Welcome, Bishop James Ruggieri

“I want to love the people of Maine. I want to serve them, and I want to grow with them in faith.”

Bishop James Thomas Ruggieri says it is with a willing heart and a spirit of joy and service that he begins his ministry as the 13th bishop of Portland.

“I can tell you that I will give my absolute all, do my best,” he says.

Pope Francis appointed then-Father Ruggieri to be the next bishop of Portland on February 13. With Cardinal Seán Patrick O’Malley, OFM Cap., serving as the principal celebrant, serving as principal celebrant, he was ordained and installed on May 7 at the Cathedral of the Immaculate Conception in Portland.

"It's really overwhelming,” Bishop Ruggieri said following the Mass. “The thoughts that are going through my head are ones of lots of gratitude, really all gratitude to God.”

Bishop Ruggieri comes to Maine from the Diocese of Providence, Rhode Island, where he had served as a priest for nearly 29 years, most recently as pastor of two parishes in the city of Providence, St. Patrick and St. Michael the Archangel.

The phone call that would change his life came on February 3, just five minutes before he was to celebrate the 4 o’clock Mass at St. Patrick.

“It was a phone call out of the blue,” says Bishop Ruggieri. “It may sound kind of primitive. You get a phone call. But that’s how it happened,”

The call was from Cardinal Christophe Pierre, apostolic nuncio to the United States. It was actually the cardinal’s second attempt at delivering the news. Bishop Ruggieri says the first time, he was in the confessional, so he ignored the call, but then, about an hour later, he saw the same Washington, D.C., number come up on his phone.

“When I saw the number the second time, and there was no scam alert or anything like that, I said, ‘Let me answer this.’”

Bishop Ruggieri says he experienced a whirlwind of emotions when the cardinal explained why he was calling.

“Obviously, a host of feelings and emotions and all those kinds of things flooded me,” he says.

Despite being caught off guard by the news and the brevity of the conversation, necessitated by the approaching Mass, Bishop Ruggieri says his answer was an instant yes.

“Since being ordained a deacon in 1994, my mindset, my heartset, is that, as an ordained minister, I am basically here to serve the Church,” he says “My mindset has always been that way. I just go where I am sent. I know this is a much bigger responsibility, but I thought, ‘Who am I to say no to the pope, to the Holy Father?’ That was another thought that came to mind. I can’t say no to the Holy Father.”
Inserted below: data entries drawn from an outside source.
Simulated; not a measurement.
{"series": "A molecule breaks one of a surface atom's bonds (the etchant: H₂O; the surface: 4H-SiC(0001), with one H on each top Si atom; the site: 1; the bond: to H; the atom's end groups: H; the atom's bonds to the solid: 3)", "what_changes": "the proton's relay", "about": "These values are gathered from the members' own records, and the series may have further members that aren't given here. A pair of members is compared in the methods that have both. The methods disagree on it if two put it in opposite orders, each by more than any stated margin, and it's otherwise too close to tell if one is within that margin. Signs are counted likewise. A percentage is null where the mean size is within the margin. Agreement between methods doesn't show that they're right.", "quantities": [{"quantity": "the barrier from the lowest earlier minimum on the surface to the saddle, in eV", "methods_and_checks": ["Plane-wave PAW DFT on slabs in VASP 6.6.1, with no zero-point terms. A learned potential proposed the structures, r²SCAN+rVV10 converged them, and any other method is a single point on those. Where 19 saddles from the same search were set against experiments, mostly for small molecules on silicon and metals, r²SCAN+rVV10's energy from the gas was off by 0.38 eV on average (76% of their mean size), and too low in 18. Against seven measured activation energies of eliminations from silanes, halodisilanes and germanes in the gas, r²SCAN+rVV10 with zero-point terms was off by 0.18 eV on average (8%), and missed our mark on the changes between like reactions (0.28 eV off, or about 100% of their mean size). On those molecules ωB97M-V (7%) and CCSD(T) (5%) met our marks. The highest 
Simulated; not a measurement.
{"formula": "Ag3Sn2Si3P6", "space_group": "I-43m", "property": "orbital make-up of the electronic states", "method": {"name": "r²SCAN, with Löwdin's projections of the states", "program": "our DFT code", "known_error": "In our tests on 61 crystals, our DFT code and VASP agreed within 0.05 eV on a centre and 1 point on a share nine times in ten, but another choice of orbitals often changes a share by 10 to 60% of itself, and typically moves a centre by 0.1 eV, or by 0.3 for an early metal's d and 0.7 for a metal's p."}, "notes": ["Our DFT code projects the states on free atoms' orbitals, made orthogonal by Löwdin's method, and our own script averages over energy, so counts and shares are approximate.", "A shell's centre is the mean energy of the middle 80% of its filled states, over all its element's atoms, and its marks are the means around their 10% and 90% points. Its count includes its share of the bonds, so a formally empty shell has one too.", "The shares of the highest filled and the lowest empty state are means over any states that are degenerate with them. Those within 0.3 eV can differ, since a flatter band nearby can outweigh that state.", "The rest of the states lies in shells that aren't named, such as most elements' outer s, or in no orbital, as between the atoms. Most metals' empty p shells aren't projected on, so their neighbours' counts and shares take in part of that weight.", "These states are calculated without spin–orbit coupling, which would split Sn 5p."], "caution": "The crystal's structure or ground state is in some doubt; see the notes after the results.", "values": {"filled_shells": {"Ag 4d": {"electrons_per_atom": 9.8, "centre_eV": -5.17, "lower_mark_eV": -6.2, "upper_mark_eV": -3.8}, "Sn 5s": {"electrons_per_atom": 1.6, "centre_eV": -7.18, "lower_mark_eV": -11.3, "upper_mark_eV": -1.3}, "Sn 5p": {"electrons_per_atom": 2.3, "centre_eV": -4.31, "lower_mark_eV": null, "upper_mark_eV": -1.8}, "Si 3p": {"electrons_per_atom": 2.4, "centre_eV": null, "lower_mark_eV": null, "upper_mark_eV": -3.0}, "P 3p": {"electrons_per_atom": 3.7, "centre_eV": -4.45, "lower_mark_eV": -8.2, "upper_mark_eV": -1.9}}, "shares_within_0.3_eV_of_the_valence_band_top_percent": {"P 3p": 31, "Sn 5s": 30, "Sn 5p": 10, "Ag 4d": 6, "Si 3p": 2, "the rest": 21}, "shares_within_0.3_eV_of_the_conduction_band_bottom_percent": {"Sn 5p": 27, "P 3p": 18, "Si 3p": 16, "Sn 5s": 4, "Ag 4d": 3, "the rest": 33}, "shares_of_the_highest_filled_state_percent": {"P 3p": 32, "Sn 5s": 32, "Sn 5p": 7, "Ag 4d": 6, "Si 3p": 2, "the rest": 21}, "shares_of_the_lowest_empty_state_percent": {"Sn 5p": 26, "Si 3p": 16, "P 3p": 14, "Sn 5s": 6, "Ag 4d": 2, "the rest": 36}}, "structure": {"cell": {"a": 10.407}, "sites": [["Ag", "12e", 0.1966, 0, 0], ["Sn", "8c", 0.2053, 0.2053, 0.2053], ["Si", "12d", 0.25, 0.5, 0], ["P", "24g", 0.1257, 0.1257, 0.6266]], "relaxed_in": "r²SCAN", "starting_structure": "a measured one from the Crystallography Open Database"}, "ground_state": {"method": "r²SCAN", "program": "our DFT code", "energy_above_hull_meV_per_atom": 0, "magnetic_order": "none"}, "notes_on_the_results": {"notes": ["Part of Si 3p lies far down, among the s bands, which pull its lower mark down to −12.4 eV, and can pull its centre too, which comes out at −6.62 eV, so neither is given as a value.", "Part of Sn 5p lies far down, among the s bands, which pull its lower mark down to −10.4 eV, so that isn't given as a value.", "Energies are from the valence-band top, and states are counted down to −12 eV, or −17 for Sn 5s, Sn 5p, Si 3p and P 3p. A shell may have gaps between its marks, so its centre is a mean and needn't be a level. Weight in a distant band can pull a mark far out, and the centre too.", "The remaining notes are on the crystal's structure and ground state.", "In r²SCAN, a gap as narrow as this crystal's is often half the real one, or less."]}, "run_times": {"this_property": ["Our DFT code, r²SCAN single point with density of states (28 atoms, 4×4×4 k-mesh, 8×8×8 k-mesh for the density of states): 57 s on 16 vCPUs (AMD EPYC)."]}}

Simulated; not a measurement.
{"material": "amorphous Ta₀.₆Sc₀.₄O₂.₁ on GaN", "family": "amorphous insulators on GaN and silicon carbide", "design": {"channel": "GaN", "host": "Ta", "guest": "Sc", "share": 0.4, "nitrogen": 0}, "what": "one periodic stack of amorphous Ta₀.₆Sc₀.₄O₂.₁ and GaN(0001), with two interfaces", "formula": "Ga120Sc14Ta20H18N120O80", "method": "Quenched from the melt with the learned potential PET-MAD, and partly relaxed in r²SCAN with the channel's inner planes held. The barriers use this stack's line-up, HSE06 edges for the channel, and dielectric-dependent PBE0 edges for the vibrating glass. The channel is two mirrored halves, whose backs are capped with hydrogen and face each other across a gap.", "check_against_measurements": {"summary": "Barriers for holes were compared with 18 photoemission values from three groups, mostly of simple oxides on GaN. A change of insulator within one group's values was 0.63 eV off, against 1.03 eV for predicting no change, but among the metal oxides alone it was hardly better than predicting no change. Barriers for electrons failed the same check (1.6 eV off, no better than no change), and oxynitrides, the interface's own dipole and the other properties are unchecked.", "properties": {"barrier for holes": {"bar": "missed, with an error in a change of 0.63 eV, where 0.5 was allowed and predicting no change gives 1.03", "least_change_taken_as_resolved": "0.65 eV"}}, "failed": {"barrier for electrons": "an error in a change of 1.63 eV, against a bar of 0.50 and 1.60 for predicting no change"}}, "known_limit": "Against 12 measured cases on GaN and SiC, ten of this method's conduction edges were within about 0.8 eV, as often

He says it comes down to the promises of obedience he made during his ordination to the transitional diaconate and to the priesthood.

“I love obedience. You’re told what to do and you do it. Obviously, if it’s something I know I am either going to fail miserably at or it’s going to be spiritually dangerous, I would reconsider, but the things I’ve been asked to do, I have just simply accepted because it’s obedience.”
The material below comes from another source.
21.073617], [6.228556, 1.11563, 0.323287], [7.61295, 3.409807, 0.990629], [6.240158, 5.738191, 1.522093], [7.625197, 8.045671, 2.280978], [6.277048, 2.055053, 2.983606], [7.618219, 4.428742, 3.520738], [6.25058, 6.620563, 4.155959], [7.622574, 2.642321, 5.360415], [7.603444, 7.169726, 15.620536], [6.22337, 1.248946, 15.051091], [7.606158, 3.488326, 14.356767], [6.222771, 5.82007, 13.645491], [7.604584, -0.147198, 13.05227], [6.222965, 2.143799, 12.416597], [7.604025, 4.444307, 11.740068], [6.222172, 6.751594, 11.083815], [7.603499, 0.762818, 10.46125], [6.226281, 3.07361, 9.823121], [7.60967, 5.379848, 9.142514], [6.222983, 7.657795, 8.488052], [7.609477, 1.69545, 7.894347], [6.240173, 4.028345, 7.221416], [7.616537, 6.241308, 6.481071], [6.261268, 0.315308, 5.937567], [4.84091, 0.730072, 4.200018]]}}, {"cell": "Σ9(221) tilt boundary with one S", "site": "in place of one Pd, 0.7 Å from site 1, with like sites only 2.76 Å apart, 7 neighbours at 2.28–2.53 Å and the next at 3.19", "energy_from_the_grain_eV": -0.995, "k_mesh": [4, 4, 2], "energy_eV": -664544.4551573191, "stress_GPa": [[1.2453, -0.1416, 0.2206], [-0.1416, 0.464, -0.1212], [0.2206, -0.1212, 0.0947]], "total_site_moment_bohr_magnetons": 0.0, "start_made_by": "relaxation in the learned potential PET-OMat", "start_angstrom": {"symbols": ["S", "Pd", "Pd", "Pd", "Pd", "Pd", "Pd", "Pd", "Pd", "Pd", "Pd", "Pd", "Pd", "Pd", "Pd", "Pd", "Pd", "Pd", "Pd", "Pd", "Pd", "Pd", "Pd", "Pd", "Pd", "Pd", "Pd", "Pd", "Pd", "Pd", "Pd", "Pd", "Pd", "Pd", "Pd", "Pd", "Pd", "Pd", "Pd", "Pd", "Pd", "Pd", "Pd", "Pd", "Pd", "Pd", "Pd", "Pd", "Pd", "Pd", "Pd", "Pd", "Pd", "Pd", "Pd", "Pd", "Pd", "Pd", "Pd", "Pd", "Pd", "Pd", "Pd", "Pd", "Pd", "Pd", "Pd", "Pd", "Pd", "Pd", "Pd", "Pd", "Pd", "Pd", "Pd", "Pd", "Pd", "Pd", "Pd", "Pd", "Pd", "Pd", "Pd", "Pd", "Pd", "Pd", "Pd", "Pd", "Pd", "Pd", "Pd", "Pd", "Pd", "Pd", "Pd", "Pd"], "cell": [[8.290332, 0.0, 0.0], [0.0, 8.290332, 0.0], [0.0, -0.829033, 21.45435]], "positions": [[1.348254, 5.215049, 16.043057], [1.939093, 0.963464, 17.362479], [0.461675, 3.352251, 16.995561], [1.936413, 5.480762, 18.311435], [0.594889, -0.572225, 19.123275], [1.979216, 1.726914, 19.900097], [0.632088, 4.039815, 20.354704], [2.002584, 6.346921, 21.042514], [0.635891, 1.150984, 0.367058], [2.021888, 3.478245, 0.982054], [0.648657, 5.807421, 1.546965], [2.030824, 8.101432, 2.320402], [0.664014, 2.062513, 3.010297], [2.035302, 4.432673, 3.538028], [0.660105, 6.672015, 4.146382], [2.064907, 2.568598, 5.317305], [2.365569, 7.243079, 15.733794], [0.718031, 1.110268, 15.027927], [2.100666, 3.443726, 14.448572], [0.777141, 5.750336, 13.789267], [2.13367, -0.212655, 13.057285], [0.742973, 2.069081, 12.418776], [2.117629, 4.389384, 11.761795], [0.729361, 6.681637, 11.132816], [2.102791, 0.700592, 10.441062], [0.719333, 3.01897, 9.815915], [2.089013, 5.320059, 9.125651], [0.707676, 7.606829, 8.472799], [2.083965, 1.651072, 7.86529], [0.69488, 3.974098, 7.167392], [2.066127, 6.217587, 6.459171], [0.696502, 0.290655, 5.879442], [3.653082, 4.870094, 16.142795], [4.723561, 0.875681, 17.33256], [3.310971, 3.102651, 17.988376], [4.77519, 5.482486, 18.478726], [3.35832, -0.575212, 19.131445], [4.748462, 1.71319, 19.939231], [3.383482, 4.078257, 20.472623], [4.775274, 6.382464, 21.100872], [3.391356, 1.154702, 0.388782], [4.783951, 3.4743, 1.029305], [3.408536, 5.820937, 1.575261], [4.798929, 8.114484, 2.337227], [3.422757, 2.059818, 3.027218], [4.797693, 4.43974, 3.568304], [3.419534, 6.679714, 4.153635], [4.833136, 2.562249, 5.320315], [5.128938, 7.158194, 15.724757], [3.519031, 1.234485, 15.011253], [4.92048, 3.440041, 14.278215], [3.566138, 5.797877, 13.636595], [4.892609, -0.199384, 13.060664], [3.491037, 2.101473, 12.393681], [4.893044, 4.397886, 11.702912], [3.492365, 6.701915, 11.06565], [4.866565, 0.70475, 10.427922], [3.479436, 3.024934, 9.794069], [4.858663, 5.323271, 9.103915], [3.469196, 7.612697, 8.456565], [4.848815, 1.653163, 7.85953], [3.456507, 3.975933, 7.153669], [4.831339, 6.217283, 6.453116], [3.457279, 0.29774, 5.878704], [6.310429, 4.758429, 16.161411], [7.511497, 0.923627, 17.329299], [6.090028, 3.076603, 18.031992], [7.489582, 5.45189, 18.465792], [6.137006, -0.548583, 19.151294], [7.555697, 1.742652, 19.882067], [6.150953, 4.061487, 20.519099], [7.540001, 6.358357, 21.086161], [6.169564, 1.171423, 0.390616], [7.561143, 3.477032, 0.988582], [6.172129, 5.82064, 1.595378], [7.564518, 8.10628, 2.325965], [6.193561, 2.062996, 3.029865], [7.564662, 4.432363, 3.545748], [6.191086,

Bishop Ruggieri admits that the cardinal’s phone call made it a little tough to concentrate during that Saturday evening Mass.

“I was thinking to myself, ‘Did this really happen? Am I imagining this?’ Especially the next morning when I woke up, the same thought came to mind, but I said, ‘No, I know that really happened.’”

He received confirmation when Cardinal Pierre called back the next day to make sure that the answer had, indeed, been yes.

“I was so overcome with the prospect of being bishop of Portland that I didn’t really articulate it well the day before, so he just asked for confirmation,” Bishop Ruggieri says.

Although he didn’t hesitate to accept, he says with his limited experience in diocesan-level administration, he couldn’t help but wonder, “Why me?”

“I’ve been on some councils and committees with the bishop, but I’ve never served the administration like some of our priests have, so as I was going through my own experience, I thought to myself, ‘Am I the best choice for this?’”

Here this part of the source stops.